Earth & Climate Systems

Overview

Earth & Climate Systems is built around a conviction that the atmosphere, the land surface and the hydrological cycle are best understood as a coupled dynamical system — not as independent objects of study, but as components whose behavior at any scale is shaped by feedbacks with the others. ECS researchers maintain their own observation infrastructure because they regard it as inseparable from the modeling work: sensors constrain models, models identify what the sensors should measure next.
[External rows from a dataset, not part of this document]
Calculations on Pd7AsP2 [I4/mmm, #139] with DFT (r2SCAN) yield a Pd 4d electron count per atom (filled states) of 9.2, a palladium 4d band centre (filled states only, Fermi level at zero) of -3.47 eV, an As 4s electron count per atom (filled states) of 1.8, an arsenic 4s band centre (filled states only, Fermi level at zero) of -11.02 eV, an As 4p electron count per atom (filled states) of 3.4 and an arsenic 4p band centre (filled states only, Fermi level at zero) of -4.30 eV.

Calculations on LaZn2Al [Amm2, #38] with DFT (r2SCAN) yield a minimum Zn–Zn interatomic distance of 2.51 angstrom, a minimum Al–Al interatomic distance of 2.60 angstrom, a closest Zn–Al contact distance of 2.62 angstrom, a closest La–Al contact distance of 3.11 angstrom and a closest La–Zn contact distance of 3.12 angstrom.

InSbTe2Se, two-dimensional (2D) nanosheet by DFT (r2SCAN) (remark: doubtful) => ionization potential (IP) 4.9 eV
Pb3SnO4 (I4mm), two-dimensional (2D) nanosheet, 1-layer by HSE06@PBE (remark: doubtful) => ionization potential (IP) 5.7 eV
Pt2HfS6 (C2/m), two-dimensional (2D) nanosheet, 2L by DFT (PBE) => ionization potential (IP) 5.9 eV
orthorhombic tridymite (SiO2) (C222_1), (1 1 0) slab, 8.7 Å thick layer by DFT (PBEsol) => ionization potential (IP) 8.3 eV; vs measured: SiO2 (amorphous): ionisation energy = 9.4 eV
ordered W0.5Mo0.5S2, two-dimensional (2D) nanosheet by optB88-vdW => ionization potential (IP) 6.0 eV
SnPtS4 (Imma), (110) surface, 10.2 Å film by DFT (PBEsol) => ionization potential (IP) 5.8 eV
1T-HfSe2, two-dimensional (2D) nanosheet, 1-layer by DFT (r2SCAN) => ionization potential (IP) 5.8 eV
AlGaInAs3(1 0 0) surface (Imm2), 10.3 Å thick layer by DFT-LDA => ionization potential (IP) 5.1 eV
PbCdTe2 (R-3m), (11-20) surface, 4.5 Å film by DFT-LDA => ionization potential (IP) 5.1 eV
Sc4O3Se2S(1 0 0) surface (C2), 13.2 Å thick layer by r2SCAN+D3(BJ) (remark: doubtful: the cells may differ in a second way, such as a distortion that only some of them made, so their differences needn't come from the stated change) => ionization potential (IP) 5.3 eV
SnPbSTe(11-20) surface (R3m), 6.6 Å thick layer by PBE0@PBE => ionization potential (IP) 5.0 eV
scheelite-type ZrSiO4(1 0 1) surface, 12.9 Å thick layer by optB86b-vdW => ionization potential (IP) 6.0 eV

The Atmospheric Dynamics Group studies how air masses organize into storms, how terrain shapes precipitation and how the planetary boundary layer governs the initiation of deep convection. The group maintains a network of X-band dual-polarization radars and conducts intensive field campaigns in collaboration with national meteorological services. The Hydrology & Earth Surface Lab works at the catchment scale, building process-based models of runoff generation, sediment transport and groundwater recharge, and testing them against long-term gauge records and satellite-derived soil-moisture products. The Climate Informatics Group develops machine-learning tools for a different part of the problem: emulating full climate models at a fraction of the computational cost, downscaling coarse-resolution projections to local scales and extracting attribution signals from noisy observations.
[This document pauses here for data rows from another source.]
scalar-relativistic MP2 run on P + Pd system (two neutral atoms in free space), lowest electronic state found, relative to the separate atoms (remark: not checked against measurements) finished: interaction energy at a separation of 0.25 Å = 7490.0 eV, interaction energy at a separation of 0.3 Å = 4955.2 eV, interaction energy at a separation of 0.35 Å = 3452.0 eV, interaction energy at a separation of 0.4 Å = 2427.6 eV, interaction energy at a separation of 0.45 Å = 1734.6 eV, interaction energy at a separation of 0.5 Å = 1271.6 eV
scalar-relativistic CCSD(T) run on an isolated pair of neutral Ga and Ir atoms, lowest electronic state found, relative to the separate atoms (remark: not checked against measurements; lacks spin-orbit coupling, which matters here) finished: interaction energy at a separation of 1.6 Å = 8.274 eV, interaction energy at a separation of 1.8 Å = 0.760 eV, interaction energy at a separation of 2 Å = -2.107 eV
scalar-relativistic LDA run on K + Pd system (two neutral atoms in free space), lowest electronic state found, relative to the separate atoms (remark: not checked against measurements) finished: interaction energy at a separation of 0.25 Å = 9148.9 eV, interaction energy at a separation of 0.3 Å = 6097.9 eV, interaction energy at a separation of 0.35 Å = 4152.8 eV, interaction energy at a separation of 0.4 Å = 2892.7 eV, interaction energy at a separation of 0.45 Å = 2083.1 eV, interaction energy at a separation of 0.5 Å = 1538.9 eV
scalar-relativistic Hartree-Fock run on N + Cl system (two neutral atoms in free space), lowest electronic state found, relative to the separate atoms (remark: not checked against measurements) finished: interaction energy at a separation of 0.8 Å = 71.22 eV, interaction energy at a separation of 0.9 Å = 39.25 eV, interaction energy at a separation of 1 Å = 21.00 eV, interaction energy at a separation of 1.1 Å = 10.75 eV, interaction energy at a separation of 1.2 Å = 5.090 eV, interaction energy at a separation of 1.3 Å = 2.011 eV
scalar-relativistic Hartree-Fock run on F + Na system (two neutral atoms in free space), lowest electronic state found, relative to the separate atoms (remark: not checked against measurements) finished: interaction energy at a separation of 0.35 Å = 723.1 eV, interaction energy at a separation of 0.4 Å = 507.3 eV, interaction energy at a separation of 0.45 Å = 362.0 eV, interaction energy at a separation of 0.5 Å = 263.2 eV, interaction energy at a separation of 0.6 Å = 147.3 eV, interaction energy at a separation of 0.7 Å = 89.70 eV
scalar-relativistic r²SCAN run on F + Rh system (two neutral atoms in free space), lowest electronic state found, relative to the separate atoms (remark: not checked against measurements) finished: interaction energy at a separation of 0.2 Å = 7652.7 eV, interaction energy at a separation of 0.25 Å = 4742.4 eV, interaction energy at a separation of 0.3 Å = 3084.5 eV, interaction energy at a separation of 0.35 Å = 2104.9 eV, interaction energy at a separation of 0.4 Å = 1497.8 eV, interaction energy at a separation of 0.45 Å = 1095.3 eV
scalar-relativistic r²SCAN run on Xe + Re system (two neutral atoms in free space), lowest electronic state found, relative to the separate atoms (remark: not checked against measurements) finished: interaction energy at a separation of 0.4 Å = 8620.9 eV, interaction energy at a separation of 0.45 Å = 5977.2 eV, interaction energy at a separation of 0.5 Å = 4291.4 eV, interaction energy at a separation of 0.6 Å = 2374.4 eV, interaction energy at a separation of 0.7 Å = 1370.1 eV, interaction energy at a separation of 0.8 Å = 816.0 eV
scalar-relativistic Hartree-Fock run on an isolated pair of neutral Tc and La atoms, lowest electronic state found, relative to the separate atoms (remark: not checked against measurements) finished: interaction energy at a separation of 0.35 Å = 8996.5 eV, interaction energy at a separation of 0.4 Å = 6211.7 eV, interaction energy at a separation of 0.45 Å = 4480.4 eV, interaction energy at a separation of 0.5 Å = 3317.8 eV, interaction energy at a separation of 0.6 Å = 1879.4 eV, interaction energy at a separation of 0.7 Å = 1087.6 eV
scalar-relativistic r²SCAN run on an isolated pair of neutral Fe and Rh atoms, lowest electronic state found, relative to the separate atoms (remark: not checked against measurements) finished: interaction energy at a separation of 0.25 Å = 11822.9 eV, interaction energy at a separation of 0.3 Å = 7578.3 eV, interaction energy at a separation of 0.35 Å = 5086.0 eV, interaction energy at a separation of 0.4 Å = 3535.1 eV, interaction energy at a separation of 0.45 Å = 2524.6 eV, interaction energy at a separation of 0.5 Å = 1853.2 eV
scalar-relativistic ωB97M-V run on Al + Re system (two neutral atoms in free space), lowest electronic state found, relative to the separate atoms (remark: not checked against measurements) finished: interaction energy at a separation of 0.6 Å = 768.7 eV, interaction energy at a separation of 0.7 Å = 452.9 eV, interaction energy at a separation of 0.8 Å = 281.7 eV
scalar-relativistic r²SCAN run on H + Mn system (two neutral atoms in free space), lowest electronic state found, relative to the separate atoms (remark: not checked against measurements) finished: interaction energy at a separation of 0.25 Å = 392.7 eV, interaction energy at a separation of 0.3 Å = 261.5 eV, interaction energy at a separation of 0.35 Å = 178.3 eV, interaction energy at a separation of 0.4 Å = 124.3 eV, interaction energy at a separation of 0.45 Å = 88.48 eV, interaction energy at a separation of 0.5 Å = 64.24 eV
scalar-relativistic PBE0 run on an isolated pair of neutral K and Nb atoms, lowest electronic state found, relative to the separate atoms (remark: not checked against measurements) finished: interaction energy at a separation of 0.25 Å = 8362.9 eV, interaction energy at a separation of 0.3 Å = 5518.7 eV, interaction energy at a separation of 0.35 Å = 3848.6 eV, interaction energy at a separation of 0.4 Å = 2672.3 eV, interaction energy at a separation of 0.45 Å = 1904.3 eV, interaction energy at a separation of 0.5 Å = 1402.3 eV
scalar-relativistic Hartree-Fock run on P + Kr system (two neutral atoms in free space), lowest electronic state found, relative to the separate atoms (remark: not checked against measurements) finished: interaction energy at a separation of 0.2 Å = 10141.5 eV, interaction energy at a separation of 0.25 Å = 6264.6 eV, interaction energy at a separation of 0.3 Å = 4071.7 eV, interaction energy at a separation of 0.35 Å = 2788.1 eV, interaction energy at a separation of 0.4 Å = 2001.1 eV, interaction energy at a separation of 0.45 Å = 1487.9 eV
scalar-relativistic CCSD(T) run on Be + Ar system (two neutral atoms in free space), lowest electronic state found, relative to the separate atoms (remark: not checked against measurements) finished: interaction energy at a separation of 1.3 Å = 8.723 eV, interaction energy at a separation of 1.4 Å = 6.044 eV, interaction energy at a separation of 1.5 Å = 4.327 eV, interaction energy at a separation of 1.6 Å = 3.214 eV, interaction energy at a separation of 1.8 Å = 1.961 eV, interaction energy at a separation of 2 Å = 1.303 eV
scalar-relativistic Hartree-Fock run on an isolated pair of neutral Lu and Hf atoms, lowest electronic state found, relative to the separate atoms (remark: not checked against measurements; lacks spin-orbit coupling, which matters here) finished: interaction energy at a separation of 1.8 Å = 9.237 eV, interaction energy at a separation of 2 Å = 4.305 eV, interaction energy at a separation of 2.2 Å = 1.843 eV, interaction energy at a separation of 2.4 Å = 0.383 eV
scalar-relativistic Hartree-Fock run on He + B system (two neutral atoms in free space), lowest electronic state found, relative to the separate atoms (remark: not checked against measurements) finished: interaction energy at a separation of 1.2 Å = 2.489 eV, interaction energy at a separation of 1.3 Å = 1.997 eV, interaction energy at a separation of 1.4 Å = 1.604 eV, interaction energy at a separation of 1.5 Å = 1.279 eV, interaction energy at a separation of 1.6 Å = 1.007 eV, interaction energy at a separation of 1.8 Å = 0.603 eV
scalar-relativistic PBE0 run on Cd + Lu system (two neutral atoms in free space), lowest electronic state found, relative to the separate atoms (remark: not checked against measurements) finished: interaction energy at a separation of 0.4 Å = 7655.3 eV, interaction energy at a separation of 0.45 Å = 5289.9 eV, interaction energy at a separation of 0.5 Å = 3719.8 eV, interaction energy at a separation of 0.6 Å = 1990.7 eV, interaction energy at a separation of 0.7 Å = 1135.2 eV, interaction energy at a separation of 0.8 Å = 662.9 eV
scalar-relativistic CCSD(T) run on O + K system (two neutral atoms in free space), lowest electronic state found, relative to the separate atoms (remark: not checked against measurements) finished: interaction energy at a separation of 0.35 Å = 998.5 eV, interaction energy at a separation of 0.4 Å = 727.1 eV, interaction energy at a separation of 0.45 Å = 547.9 eV, interaction energy at a separation of 0.5 Å = 418.4 eV, interaction energy at a separation of 0.6 Å = 237.9 eV, interaction energy at a separation of 0.7 Å = 132.8 eV
scalar-relativistic MP2 run on Ne + Cl system (two neutral atoms in free space), lowest electronic state found, relative to the separate atoms (remark: not checked against measurements) finished: interaction energy at a separation of 0.45 Å = 624.0 eV, interaction energy at a separation of 0.5 Å = 480.2 eV, interaction energy at a separation of 0.6 Å = 271.4 eV, interaction energy at a separation of 0.7 Å = 155.0 eV, interaction energy at a separation of 0.8 Å = 92.07 eV, interaction energy at a separation of 0.9 Å = 57.09 eV
scalar-relativistic MP2 run on Cl + Kr system (two neutral atoms in free space), lowest electronic state found, relative to the separate atoms (remark: not checked against measurements) finished: interaction energy at a separation of 1.5 Å = 18.68 eV, interaction energy at a separation of 1.6 Å = 13.10 eV, interaction energy at a separation of 1.8 Å = 6.425 eV, interaction energy at a separation of 2 Å = 3.053 eV, interaction energy at a separation of 2.2 Å = 1.405 eV, interaction energy at a separation of 2.4 Å = 0.634 eV
scalar-relativistic ωB97M-V run on Sr + La system (two neutral atoms in free space), lowest electronic state found, relative to the separate atoms (remark: not checked against measurements) finished: interaction energy at a separation of 0.8 Å = 617.8 eV, interaction energy at a separation of 0.9 Å = 398.8 eV, interaction energy at a separation of 1 Å = 268.0 eV, interaction energy at a separation of 1.1 Å = 184.2 eV, interaction energy at a separation of 1.2 Å = 127.9 eV, interaction energy at a separation of 1.3 Å = 89.37 eV
scalar-relativistic Hartree-Fock run on C + I system (two neutral atoms in free space), lowest electronic state found, relative to the separate atoms (remark: not checked against measurements; the basis may hold a barely bound electron too tightly) finished: interaction energy at a separation of 0.15 Å = 10415.8 eV
scalar-relativistic MP2 run on an isolated pair of neutral He and F atoms, lowest electronic state found, relative to the separate atoms (remark: not checked against measurements) finished: interaction energy at a separation of 0.05 Å = 3830.4 eV, interaction energy at a separation of 0.07 Å = 2469.3 eV, interaction energy at a separation of 0.1 Å = 1502.0 eV, interaction energy at a separation of 0.125 Å = 1073.8 eV, interaction energy at a separation of 0.15 Å = 799.0 eV, interaction energy at a separation of 0.2 Å = 473.4 eV
scalar-relativistic Hartree-Fock run on an isolated pair of neutral H and Xe atoms, lowest electronic state found, relative to the separate atoms (remark: not checked against measurements) finished: interaction energy at a separation of 1.2 Å = 8.228 eV, interaction energy at a separation of 1.3 Å = 6.034 eV, interaction energy at a separation of 1.4 Å = 4.522 eV, interaction energy at a separation of 1.5 Å = 3.457 eV, interaction energy at a separation of 1.6 Å = 2.685 eV, interaction energy at a separation of 1.8 Å = 1.667 eV
scalar-relativistic r²SCAN run on H + Hg system (two neutral atoms in free space), lowest electronic state found, relative to the separate atoms (remark: not checked against measurements) finished: interaction energy at a separation of 0.3 Å = 538.4 eV, interaction energy at a separation of 0.35 Å = 372.6 eV, interaction energy at a separation of 0.4 Å = 264.4 eV, interaction energy at a separation of 0.45 Å = 190.9 eV, interaction energy at a separation of 0.5 Å = 139.9 eV, interaction energy at a separation of 0.6 Å = 77.89 eV
scalar-relativistic LDA run on an isolated pair of neutral F and V atoms, lowest electronic state found, relative to the separate atoms (remark: not checked against measurements) finished: interaction energy at a separation of 0.125 Å = 10235.9 eV, interaction energy at a separation of 0.15 Å = 7455.1 eV, interaction energy at a separation of 0.2 Å = 4276.0 eV, interaction energy at a separation of 0.25 Å = 2651.3 eV, interaction energy at a separation of 0.3 Å = 1758.5 eV, interaction energy at a separation of 0.35 Å = 1232.7 eV
scalar-relativistic ωB97M-V run on Cu + Sb system (two neutral atoms in free space), lowest electronic state found, relative to the separate atoms (remark: not checked against measurements) finished: interaction energy at a separation of 0.7 Å = 683.0 eV, interaction energy at a separation of 0.8 Å = 419.4 eV, interaction energy at a separation of 0.9 Å = 263.0 eV, interaction energy at a separation of 1 Å = 162.8 eV, interaction energy at a separation of 1.1 Å = 100.7 eV, interaction energy at a separation of 1.2 Å = 62.92 eV
scalar-relativistic PBE0 run on an isolated pair of neutral C and Sr atoms, lowest electronic state found, relative to the separate atoms (remark: not checked against measurements) finished: interaction energy at a separation of 1.5 Å = 2.902 eV, interaction energy at a separation of 1.6 Å = 1.407 eV, interaction energy at a separation of 1.8 Å = -0.284 eV, interaction energy at a separation of 2 Å = -1.478 eV
scalar-relativistic ωB97M-V run on isolated neutral Sr–Sr atom pair, lowest electronic state found, relative to the separate atoms (remark: not checked against measurements) finished: interaction energy at a separation of 3.5 Å = 0.546 eV, interaction energy at a separation of 3.75 Å = 0.234 eV, interaction energy at a separation of 4 Å = 0.057 eV
scalar-relativistic r²SCAN run on Be + W system (two neutral atoms in free space), lowest electronic state found, relative to the separate atoms (remark: not checked against measurements) finished: interaction energy at a separation of 0.45 Å = 649.0 eV, interaction energy at a separation of 0.5 Å = 473.5 eV, interaction energy at a separation of 0.6 Å = 267.0 eV
scalar-relativistic LDA run on an isolated pair of neutral Mg and Hg atoms, lowest electronic state found, relative to the separate atoms (remark: not checked against measurements) finished: interaction energy at a separation of 0.25 Å = 9068.7 eV, interaction energy at a separation of 0.3 Å = 5817.3 eV, interaction energy at a separation of 0.35 Å = 3922.4 eV, interaction energy at a separation of 0.4 Å = 2744.0 eV, interaction energy at a separation of 0.45 Å = 1964.1 eV, interaction energy at a separation of 0.5 Å = 1429.4 eV
scalar-relativistic Hartree-Fock run on Ge + Pt system (two neutral atoms in free space), lowest electronic state found, relative to the separate atoms (remark: not checked against measurements) finished: interaction energy at a separation of 0.8 Å = 511.4 eV, interaction energy at a separation of 0.9 Å = 314.8 eV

ECS is one of the largest users of the Meridian HPC Cluster, running regional climate simulations and ensemble weather prediction at 1 km resolution. The division contributes atmospheric and land-surface data to the Scientific & Analytical Services portfolio and collaborates with the Computational & Data Systems division on surrogate modeling and uncertainty quantification.

Research themes

• Mesoscale atmospheric dynamics — extratropical cyclone structure, orographic precipitation enhancement and convective organization under varying thermodynamic environments.
• Catchment hydrology and land surface — rainfall-runoff modeling, soil moisture dynamics, groundwater-surface water exchange and sediment connectivity under changing land use.
• Climate-model emulation — neural network surrogates trained on CMIP archives, with quantified uncertainty and physically interpretable internal representations.
• Downscaling and bias correction — statistical and dynamical methods for producing local-scale climate projections from global or regional models.
• Detection, attribution and extremes — attributing observed changes in precipitation, drought and heat to anthropogenic forcing; characterizing return periods of compound events.
• Paleoclimate reconstruction — Bayesian inversion of proxy records (speleothems, pollen, tree rings) for pre-instrumental hydroclimate.